Based on the treatment of unhoused people in 1995, DS9's co-executive producer Ira Steven Behr believed that concentration camps for the poor were probably going to be real by 2024. I think it's important to understand that when processing the story.
The police uniforms look nothing like the uniforms police wear today, which makes me wonder if they felt the need to make them look different, so the story could be cast as some dystopian future, and not anti-cop (even tho it's pretty anti-cop).
Jadzia (a white woman) being so easily rescued while Bashir and Sisko wind up in jail was also a nod to the racist nature of policing, and who is always assumed to be a victim, and who is always assumed to be a criminal.
When Bashir complains about how long they've been detained without being processed, the cop says he gets "plenty of overtime" — this shit is so accurate it's painful.
Sisko notices the date. They have arrived just prior to the Bell Riots. He explains the history to Bashir: The sanctuary district residents will rebel, hostages will be taken, and troops will ultimately storm the district & hundreds of sanctuary district residents will be killed.
Bashir is upset, but Sisko explains that they cannot do anything to alter the situation. The rules say they don't fuck with the timeline, and as Sisko, "The riots will be one of the watershed events of the 21st century," shifting the course of human history for the better.
Sisko explains that a man named Gabriel Bell will die protecting the hostages, as troops storm the district, and that his death, as well as the deaths of the other residents, will lead to a moral awakening & people will finally begin to constructively address issues like poverty.
Bashir: "Causing people to suffer because you hate them is terrible, but causing people to suffer because you have forgotten how to care?
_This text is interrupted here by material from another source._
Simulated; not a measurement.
{"material": "Nb(110) on HfC(001) (rock salt structure)", "family": "metal films on conducting carbides and nitrides", "design": {"metal": "Nb(110)", "substrate": "HfC(001)"}, "interface": "Nb(110) on HfC(001) (rock salt structure)", "metal_structure": "bcc", "model": "A clean film on a clean face, at 0 K. It is strained to a common cell with at least six of its atoms to a layer, and never to a smaller one or a multiple of that, even where the two lattices match, so it usually meets the face at many different sites. The work of adhesion is the work to part them, or twice the metal's surface energy if that is less. The contact angle follows from it by the Young–Dupré equation.", "method": "r²SCAN+rVV10 with PAW at 450 eV, in the DFT code. The learned potential PET-MAD searched for the face's reconstruction and the film's placing, and DFT relaxed the lowest that it found, with the ceramic's lower half held and the film's outer layers rigid. There is no dipole correction. Each material's crystal and surface energy, and an insulator's band edges, were calculated once beforehand, and aren't among this design's timed runs.", "check_against_measurements": {"summary": "The work of adhesion was compared with published wetting, mostly read at second hand (Samsonov 1980, Xiao 1996, Nicholas 1998, Frage 2002, and others). Nearly all is of liquid drops, whose works were divided by 0.78, the median ratio of the liquids' measured tensions to the calculated surface energies. Only six pairs on these crystals were scored, too few for a verdict. Changes between Ag, Cu, Co and Ni on TiN were 0.89 J/m² off, against 1.68 for predicting none. The one change of substrate was 2.7 J/m² off, against a single doubtful angle for Co on ZrN, so the least change is supported only for a change of metal. On TiN and TiC, Ag, Cu, Co and Sn came out 0.5 to 1.2 J/m² too high. Pairs that reacted in the laboratory or were disputed were left out, though some are allowed here, such as Co on TiC. The angle was not scored, and the height is unchecked. Those six are all on the rock salt structure. Two that were found later, Cu on Mo₂C and Ag on Ti₂SnC, were missed by 0.1 and 0.2 J/m². The second was calculated to wet fully, so its value is just twice silver's surface energy. The other structures are unchecked, as are films of Sb, Bi and compounds.", "properties": {"work of adhesion": {"bar": "missed, with an error in a change of 1.30 J/m² where at most 0.45 was allowed, on 4 independent changes where 8 were needed", "least_change_taken_as_resolved": "1.5 J/m²"}}}, "caution": "Some of these results are doubtful; see the notes after them.", "work_of_adhesion_J_per_m2": 3.28, "work_to_part_J_per_m2": 3.28, "work_to_part_before_sides_relax_J_per_m2": 4.3, "work_to_part_by_PET_MAD_J_per_m2": 2.9, "given_back_as_sides_relax_J_per_m2": {"film": 0.77, "ceramic": 0.25}, "contact_angle_degrees": 71, "metal_surface_energy_J_per_m2": 2.48, "ceramic_surface_energy_mean_of_both_faces_J_per_m2": 2.18, "first_layer_above_highest_ceramic_atom_angstrom": 1.96, "first_layer_to_nearest_ceramic_atom": {"Nb–C": {"least_angstrom": 2.19, "mean_angstrom": 2.5, "film_atoms": 7, "film_atoms_near_the_least": 5, "near_means_within_angstrom": 0.35}, "Nb–Hf": {"least_angstrom": 2.82, "mean_angstrom": 2.98, "film_atoms": 7, "film_atoms_near_the_least": 7, "near_means_within_angstrom": 0.35}}, "in_the_top_angstrom_of_a_cell_of_the_bare_face": "1 C and 1 Hf", "area_angstrom2": 53.6, "film_principal_strains": [0.0036, -0.0065], "angle_as_laid_between_film_shortest_in_plane_bond_and_face_shortest_repeat_degrees": 9.5, "k_mesh": [6, 2, 1], "structure_relaxed_by_PET_MAD": {"cell_angstrom": [[3.274, 3.274, 0.0], [-9.822, 6.548, 0.0], [0.0, 0.0, 27.532]], "elements": ["C", "C", "C", "C", "C", "Hf", "Hf", "Hf", "Hf", "Hf", "C", "C", "C", "C", "C", "Hf", "Hf", "Hf", "Hf", "Hf", "C", "C", "C", "C", "C", "Hf", "Hf", "Hf", "Hf", "Hf", "C", "C", "C", "C", "C", "Hf", "Hf", "Hf", "Hf", "Hf", "Nb", "Nb", "Nb", "Nb", "Nb", "Nb", "Nb", "Nb", "Nb", "Nb", "Nb", "Nb", "Nb", "Nb", "Nb", "Nb", "Nb", "Nb", "Nb", "Nb", "Nb", "Nb", "Nb", "Nb", "Nb", "Nb", "Nb", "Nb"], "positions_angstrom": [[-4.911, 8.185, 5.5], [-1.637, 4.911, 5.5], [-4.911, 4.911, 5.5], [-8.185, 8.185, 5.5], [-1.637, 1.636, 5.5], [-6.548, 6.548, 5.581], [-3.274, 3.274, 5.581], [-3.274, 6.548, 5.581], [0.0, 0.0, 5.581], [0.0, 3.274, 5.581], [-6.548, 6.548, 7.819], [-3.274, 3.274, 7.819], [-3.274, 6.548, 7.819], [0.0, 0.0, 7.819], [-0.0, 3.274, 7.819], [-4.911, 8.185, 7.819], [-1.637, 4.911, 7.819], [-4.911, 4.911, 7.819], [1.637, 1.637, 7.819], [-1.637, 1.637, 7.819], [-4.91, 8.184, 10.245], [-1.636, 4.91, 10.088], [-4.923, 4.923, 10.145], [1.651, 1.623, 10.144], [-1.636, 1.636, 10.087], [-6.547, 6.55, 10.129], [-3.277, 3.281, 10.081], [-3.29, 6.568, 10.147], [0.02, -0.015, 10.146], [0.006, 3.272, 10.081], [-6.548, 6.551, 12.892], [-3.259, 3.261, 12.427], [-3.217, 6.494, 12.524], [3.222, 3.33, 12.521], [-0.01, 3.287, 12.427], [-4.908, 8.187, 12.568], [-1.607, 4.887, 12.267], [-4.857, 4.862, 12.348], [-8.231, 8.238, 12.346], [-1.66, 1.665, 12.267], [-2.811, 6.085, 14.68], [-2.25, 8.798, 15.02], [-4.906, 8.183, 15.55], [-4.288, 10.835, 15.016], [-7.0, 10.275, 14.674], [-6.673, 13.223, 14.596], [0.136, 6.415, 14.598], [-1.38, 4.655, 17.151], [-0.881, 7.427, 17.255], [-3.655, 6.928, 17.44], [-3.265, 9.816, 17.47], [-6.156, 9.429, 17.438], [-5.658, 12.203, 17.252], [-8.428, 11.703, 17.15], [-2.564, 5.839, 19.702], [-2.097, 8.645, 19.702], [-4.903, 8.178, 19.702], [-4.435, 10.984, 19.702], [-7.242, 10.516, 19.702], [-6.774, 13.322, 19.702], [0.242, 6.307, 19.702], [-1.395, 4.67, 22.032], [-0.927, 7.476, 22.032], [-3.734, 7.008, 22.032], [-3.266, 9.815, 22.032], [-6.072, 9.347, 22.032], [-5.605, 12.153, 22.032], [-8.411, 11.686, 22.032]]}, "structure_relaxed_by_DFT": {"cell_angstrom": [[3.274, 3.274, 0.0], [-9.822, 6.548, 0.0], [0.0, 0.0, 27.532]], "elements": ["C", "C", "C", "C", "C", "Hf", "Hf", "Hf", "Hf", "Hf", "C", "C", "C", "C", "C", "Hf", "Hf", "Hf", "Hf", "Hf", "C", "C", "C", "C", "C", "Hf", "Hf", "Hf", "Hf", "Hf", "C", "C", "C", "C", "C", "Hf", "Hf", "Hf", "Hf", "Hf", "Nb", "Nb", "Nb", "Nb", "Nb", "Nb", "Nb", "Nb", "Nb", "Nb", "Nb", "Nb", "Nb", "Nb", "Nb", "Nb", "Nb", "Nb", "Nb", "Nb", "Nb", "Nb", "Nb", "Nb", "Nb", "Nb", "Nb", "Nb"], "positions_angstrom": [[-4.911, 8.185, 5.5], [-1.637, 4.911, 5.5], [-4.911, 4.911, 5.5], [-8.185, 8.185, 5.5], [-1.637, 1.636, 5.5], [-6.548, 6.548, 5.581], [-3.274, 3.274, 5.581], [-3.274, 6.548, 5.581], [0.0, 0.0, 5.581], [0.0, 3.274, 5.581], [-6.548, 6.548, 7.819], [-3.274, 3.274, 7.819], [-3.274, 6.548, 7.819], [0.0, 0.0, 7.819], [0.0, 3.274, 7.819], [-4.911, 8.185, 7.819], [-1.637, 4.911, 7.819], [-4.911, 4.911, 7.819], [1.637, 1.637, 7.819], [-1.637, 1.637, 7.819], [-4.911, 8.184, 10.228], [-1.638, 4.912, 10.084], [-4.925, 4.925, 10.139], [1.652, 1.622, 10.139], [-1.635, 1.635, 10.084], [-6.548, 6.548, 10.104], [-3.274, 3.274, 10.078], [-3.287, 6.561, 10.131], [0.014, -0.014, 10.131], [0.0, 3.273, 10.078], [-6.547, 6.546, 12.925], [-3.258, 3.257, 12.419], [-3.228, 6.501, 12.507], [3.23, 3.318, 12.508], [-0.015, 3.288, 12.419], [-4.91, 8.184, 12.573], [-1.612, 4.886, 12.279], [-4.86, 4.859, 12.358], [-8.234, 8.235, 12.359], [-1.66, 1.659, 12.279], [-2.817, 6.088, 14.682], [-2.258, 8.801, 15.014], [-4.911, 8.181, 15.61], [-4.291, 10.838, 15.016], [-7.003, 10.277, 14.682], [-6.67, 13.218, 14.6], [0.124, 6.422, 14.6], [-1.381, 4.654, 17.119], [-0.872, 7.415, 17.238], [-3.628, 6.899, 17.401], [-3.272, 9.816, 17.446], [-6.191, 9.462, 17.401], [-5.673, 12.221, 17.238], [-8.437, 11.708, 17.119], [-2.569, 5.841, 19.627], [-2.101, 8.647, 19.627], [-4.908, 8.18, 19.627], [-4.44, 10.986, 19.627], [-7.246, 10.518, 19.627], [-6.778, 13.324, 19.627], [0.238, 6.309, 19.627], [-1.4, 4.672, 21.958], [-0.932, 7.478, 21.958], [-3.738, 7.01, 21.958], [-3.27, 9.817, 21.958], [-6.077, 9.349, 21.958], [-5.609, 12.155, 21.958], [-8.415, 11.688, 21.958]]}, "notes_on_the_results": {"warnings": ["The ceramic's top, from which the height is taken, is at its highest C, and 0.49 Å above the bare face's. Of the atoms in its outer 1 Å, 1 of 5 C has risen by 0.49 Å and 1 of 5 Hf has risen by 0.22 Å. The rest have kept their heights within 0.1 Å."]}, "run_times": ["search of a film's placings with PET-MAD (68 atoms): 48 s on 16 vCPUs (AMD EPYC).", "r²SCAN+rVV10 relaxation of a slab, 5 runs (28 to 68 atoms): 72 to 171 s each on 16 vCPUs (AMD EPYC, Intel Xeon)."]}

That's really hard to understand."

Ugh, those lines gets me every time.
Bashir also asks a question that comes up later in the series: Are humans in his own time any better than Cardassians, or other brutal alien races? If "something disastrous happens" what would they be capable of? This idea is explored later in Pale Moonlight, quite unpleasantly.
Sorry for the typos. Drugs may be involved.
Sisko and Bashir meet an organizer who tries to recruit them to join a resistance movement. They react the way people usually react to such efforts, but in their case, it's because they don't want to do anything to interfere with the very important riot that's about to happen.
Dax is hanging out with rich people who are complaining about mass protests derailing their European vacations. The rich guy who's crushing on her tells the story of Dax being mugged & someone says she's lucky she's not in a sanctuary district. She realizes her friends prob are.
Bashir is accosted by some violent sanctuary residents who want his ration card. Bashir & Sisko wind up getting in a fist fight with the group. Someone pulls a knife. A man who tries to defend Sisko & Bashir is stabbed to death. That man is, you guessed it, Gabriel fucking Bell.
In the future, while the rest of the crew tries to figure out how to retrieve Dax, Sisko & Bashir, all signs of Starfleet, outside of their ship, vanish completely. Bell's death rewrote the timeline & their ship, buffered by the temporal anomaly, is all that's left of Starfleet.
A peaceful protest is planned within the district, and Bashir and Sisko now feel they must engage with the situation, but a riot breaks out instead. They join the hostage-taking rioters in the sanctuary HQ and Sisko introduces himself as Gabriel Bell. And with that part I wraps.
I know what happens and I'm still on edge. I need to roll a joint.
Joint rolled. Now watching part II. Sisko is tangling with B.C., a lovable, murderous scamp who really wants to harm some hostages. He's a problem but he's funny and he has a cool hat.
Fun fact: If you look at US intelligence projections for political developments over the next 20 yrs, their scenario that projects a bottom-up movement for change reordering society also involves unrest in a major city, only in their scenario, thousands rather than hundreds die.
But that's only one of five possible futures the agencies have predicted as being possible/likely.
(Most of the scenarios are bad.)
Anyway, Miles and Kira are beaming around through history trying to find Dax, Sisko and Bashir.
Sisko and B.C. debate what their demands should be. B.C. wants amnesty, money and a flight to Tasmania (we don't really know why he wants to go there specifically). Sisko says the demand must be shutting down the sanctuaries and somehow manages to win the argument.
If only it were really this easy to reach consensus on demands.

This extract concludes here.